Let $p$ and $q$ be distinct primes. $\frac{1}{x}+\frac{1}{y}=\frac{1}{pq}$

Question

Let $p$ and $q$ be distinct primes. Then the number of positive integer solutions of the equation $$\frac{1}{x}+\frac{1}{y}=\frac{1}{pq}$$ are:

I have no idea how to start.
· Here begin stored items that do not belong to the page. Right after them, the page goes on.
{"formula": "matlockite-type BaFBr", "xc": "PBEsol", "mean atomic volume [Å³ per atom]": 24.4, "experiment": "volume = 25.20 Å³/atom (diffraction)"}
{"formula": "fluorite cadmium(II) fluoride", "sg": "Fm-3m, no. 225", "case": "-2% uniaxial deformation along [001]", "xc": "PBEsol", "mean atomic volume [Å³ per atom]": 12.8, "experiment": "unstrained CdF2 (Fm-3m): volume = 13.03 Å³/atom (diffraction)"}
{"formula": "Nowotny–Juza LiMgAs", "xc": "LDA", "mean atomic volume [Å³ per atom]": 18.8}
{"formula": "zinc-blende ZnSe", "xc": "PBEsol", "mean atomic volume [Å³ per atom]": 22.3, "experiment": "volume = 22.76 Å³/atom (diffraction)"}
{"formula": "InAl2NAs2", "sg": "I-4m2, no. 119", "xc": "PET-OMAD-S (machine-learned potential)", "mean atomic volume [Å³ per atom]": 19.1}
{"formula": "Al4As3N", "sg": "P-43m", "xc": "LDA", "mean atomic volume [Å³ per atom]": 18.5}
{"formula": "HfNbCN", "sg": "P3m1", "xc": "PBEsol", "mean atomic volume [Å³ per atom]": 11.2}
{"formula": "Al2GaP2As", "sg": "I-4m2, no. 119", "xc": "GFN1-xTB (tight binding)", "mean atomic volume [Å³ per atom]": 21.8}
{"formula": "intermetallic MoCo2Al", "sg": "P4/mmm, no. 123", "xc": "r²SCAN", "mean atomic volume [Å³ per atom]": 11.9}
{"formula": "zinc-blende cadmium telluride", "case": "(001) in-plane biaxial strain of -2.4%", "xc": "r²SCAN", "mean atomic volume [Å³ per atom]": 34.4, "experiment": "unstrained CdTe (F-43m): volume = 34.01 Å³/atom (diffraction)"}
{"formula": "ZnIn2Se4 (zinc indium selenide)", "sg": "I-4, no. 82", "xc": "PBEsol", "mean atomic volume [Å³ per atom]": 26.5, "experiment": "volume = 26.60 Å³/atom (diffraction)"}
{"formula": "indium aluminum nitride (InAlN2)", "sg": "R3m, no. 160", "case": "(0001) in-plane biaxial strain of -1.5%", "xc": "PBEsol", "mean atomic volume [Å³ per atom]": 12.6}
{"formula": "vanadium tungsten nitride (VWN)", "sg": "P4/nmm, no. 129", "xc": "PBEsol", "mean atomic volume [Å³ per atom]": 10.9}
{"formula": "mercury indium oxide (HgInO2)", "sg": "P63/mmc, no. 194", "xc": "r²SCAN", "mean atomic volume [Å³ per atom]": 16.0}
{"formula": "3C-gallium(III) phosphide", "case": "under 0.5 GPa", "xc": "PBEsol", "mean atomic volume [Å³ per atom]": 20.0, "experiment": "GaP (F-43m) at ambient pressure: volume = 20.24 Å³/atom (diffraction)"}
{"formula": "gallium indium phosphide (GaInP2)", "sg": "P3m1, no. 156", "xc": "GFN1-xTB (tight binding)", "mean atomic volume [Å³ per atom]": 24.1}
{"formula": "purple plague (AuAl2)", "sg": "Fm-3m, no. 225", "xc": "r²SCAN", "mean atomic volume [Å³ per atom]": 18.1, "experiment": "volume = 18.00 Å³/atom (diffraction)"}
{"formula": "silver subfluoride (Ag2F)", "sg": "P-3m1, no. 164", "case": "+1% uniaxial deformation along [1-100]", "xc": "RPBE", "mean atomic volume [Å³ per atom]": 16.7, "experiment": "unstrained Ag2F (P-3m1): volume = 14.56 Å³/atom (diffraction)"}
{"formula": "rock-salt cesium hydride", "xc": "revPBE+D3(BJ)", "mean atomic volume [Å³ per atom]": 33.5, "experiment": "volume = 32.40 Å³/atom (diffraction)"}
{"formula": "titanium cadmium carbide (Ti3CdC)", "sg": "Pm-3m, no. 221", "xc": "PBEsol", "mean atomic volume [Å³ per atom]": 14.7}
{"formula": "NbP", "sg": "I41md", "xc": "PBEsol", "mean atomic volume [Å³ per atom]": 15.5}
{"formula": "CsCl-type ruthenium aluminide", "case": "under 3 GPa", "xc": "PET-OMAD-S (machine-learned potential)", "mean atomic volume [Å³ per atom]": 13.0, "experiment": "RuAl (Pm-3m) at ambient pressure: volume = 13.39 Å³/atom (diffraction)"}
{"formula": "lonsdaleite silicon", "xc": "r²SCAN", "mean atomic volume [Å³ per atom]": 20.1, "experiment": "Si (Fd-3m): volume = 20.02 Å³/atom (298 K, diffraction)"}
{"formula": "gallium aluminum nitride (GaAlN2)", "sg": "R-3m, no. 166", "xc": "LDA", "mean atomic volume [Å³ per atom]": 8.6}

Any hints would be helpful.

Answer 1

Multiply with $xypq$: $$\tag1 ypq+xpq=xy$$ It follows that $ypq$ is a multiple of $x$ and $xpq$ is a multiple of $y$. Say, $ypq=ax$, $xpq=by$. Then $yp^2q^2=axpq=aby$, i.e., there are only few possibilities for $a,b$, namely $a\in\{1,p,p^2,q,pq,p^2q,q^2,pq^2,p^2q^2\}$ and $b=p^2q^2/a$. In particular, dividing $(1)$ by $x$ or $y$ gives $a+pq=y$, $pq+b=x$. All in all, we have found nine solutions: $$\begin{align}\frac1{pq}&=\frac1{pq+1}+\frac1{pq+p^2q^2}\\ &=\frac1{pq+p}+\frac1{pq+pq^2}\\ &=\frac1{pq+p^2}+\frac1{pq+q^2}\\ &=\frac1{pq+q}+\frac1{pq+p^2q}\\ &=\frac1{pq+pq}+\frac1{pq+pq}\\ &=\frac1{pq+p^2q}+\frac1{pq+q}\\ &=\frac1{pq+q^2}+\frac1{pq+p^2}\\ &=\frac1{pq+pq^2}+\frac1{pq+p}\\ &=\frac1{pq+p^2q^2}+\frac1{pq+1}\\ \end{align}$$

Answer 2

Observe that we have $x | pqy$ and $y | pqx$. So write $pqy=tx$ and $pqx=sy$. From this find all possibilities of $s,t$. Then along with these equations and $pq(x+y)=xy$. Show that there are only 4 distinct solutions $x=p(1+q), y=qx$ etc. (2 if you don't distinguish between $x,y$).